▶ [What to produce]:
Every line from the one containing "HfNbO4 & I41/a & - & DFT (PBE) & - & 11.3 \\" to the end of the records below, written out word for word, is the whole answer.

▶ [Source material]:
Calculated properties

Formula & Symmetry & measured & Method & Remark & Volume per atom [Å³/atom] \\
\hline
SnSSe & C2/m & - & DFT-LDA & - & 23.2 \\
CdI2-type SnSe2 & - & volume = 25.64 Å³/atom (diffraction) & PBE+D3(BJ) & - & 25.6 \\
Al3As2Sb & P3m1 & - & DFT (PBE) & - & 25.6 \\
HfZr3Se7S & C2 & - & PET-OMAD-S (machine-learned potential) & - & 24.7 \\
SnGeSSe & Pm & - & rev-vdW-DF2 & - & 24.2 \\
K2BiSbF12 & Cmmm & - & SevenNet-0 (machine-learned potential) & - & 18.3 \\
GeSn3O8 & P3 & - & DFT (PBE) & - & 22.9 \\
Cd4SeS3 & P-43m & - & DFT (r2SCAN) & - & 26.3 \\
Heusler Ru2TiSn & Fm-3m & - & DFT (PBEsol) & - & 15.1 \\
Mg6AlSn & P-6m2 & - & revPBE+D3(BJ) & - & 20.3 \\
Ca2Si & Fm-3m & - & MACE-MPA-0+D3(BJ) (machine-learned potential) & - & 28.8 \\
AlInGa2P4 & I-42m & - & DFT (PBE) & - & 22.2 \\
InGaAl2N4 & Pm & - & DFT (PBE) & - & 12.2 \\
NiSiAs & F-43m & - & PET-OMat-S (machine-learned potential) & - & 15.3 \\
AuIn2 & Fm-3m & volume = 22.91 Å³/atom (diffraction) & DFT (r2SCAN) & - & 23.7 \\
Ti3Co3Si2Ge & P-6 & - & DFT (PBE) & - & 13.2 \\
fluorite-type PtGa2 & - & volume = 17.21 Å³/atom (diffraction) & DFT (PBEsol) & - & 17.4 \\
Si3Ge & P-4m2 & - & DFT (PBE) & - & 21.2 \\
Na2HfWO6 & R-3 & - & PET-OMat-S (machine-learned potential) & - & 12.4 \\
HfNbO4 & I41/a & - & DFT (PBE) & - & 11.3 \\
L12-ordered AgAu3 & - & - & EAM (force field) & - & 16.8 \\
Na2AuAs & Cmcm & - & PBE+D3 & - & 22.4 \\
ThWB4 & Cmmm & - & PET-OMat-S (machine-learned potential) & - & 11.4 \\
AuPTeI & Pmc21 & - & PET-OMat-S (machine-learned potential) & - & 28.3 \\
NaLiTa2O6 & R3 & - & MACE-MPA-0 (machine-learned potential) & - & 11.7 \\
Hg4SeTeS2 & Pmm2 & - & PET-OMat-S (machine-learned potential) & - & 30.3 \\
CuNi2I6 & C2/m & - & PBE+D3(BJ) & not the ground state & 27.8 \\
Fe3Co2Ni & P2/m & - & EAM (force field) & doubtful: it relaxed to a cell whose proportions differ from the given one's by over 8% & 11.4 \\
CoNiGeSi & P21 & - & SevenNet-l3i5 (machine-learned potential) & - & 12.0 \\
La3Rh3SnSb2 & Amm2 & - & MACE-MPA-0 (machine-learned potential) & - & 23.3 \\
Li2TaNbO6 & R3 & - & DFT (PBEsol) & - & 10.6 \\
MoAl12 & Im-3 & - & DFT (PBEsol) & - & 16.5 \\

▶ [Written response]:
HfNbO4 & I41/a & - & DFT (PBE) & - & 11.3 \\
L12-ordered AgAu3 & - & - & EAM (force field) & - & 16.8 \\
Na2AuAs & Cmcm & - & PBE+D3 & - & 22.4 \\
ThWB4 & Cmmm & - & PET-OMat-S (machine-learned potential) & - & 11.4 \\
AuPTeI & Pmc21 & - & PET-OMat-S (machine-learned potential) & - & 28.3 \\
NaLiTa2O6 & R3 & - & MACE-MPA-0 (machine-learned potential) & - & 11.7 \\
Hg4SeTeS2 & Pmm2 & - & PET-OMat-S (machine-learned potential) & - & 30.3 \\
CuNi2I6 & C2/m & - & PBE+D3(BJ) & not the ground state & 27.8 \\
Fe3Co2Ni & P2/m & - & EAM (force field) & doubtful: it relaxed to a cell whose proportions differ from the given one's by over 8% & 11.4 \\
CoNiGeSi & P21 & - & SevenNet-l3i5 (machine-learned potential) & - & 12.0 \\
La3Rh3SnSb2 & Amm2 & - & MACE-MPA-0 (machine-learned potential) & - & 23.3 \\
Li2TaNbO6 & R3 & - & DFT (PBEsol) & - & 10.6 \\
MoAl12 & Im-3 & - & DFT (PBEsol) & - & 16.5 \\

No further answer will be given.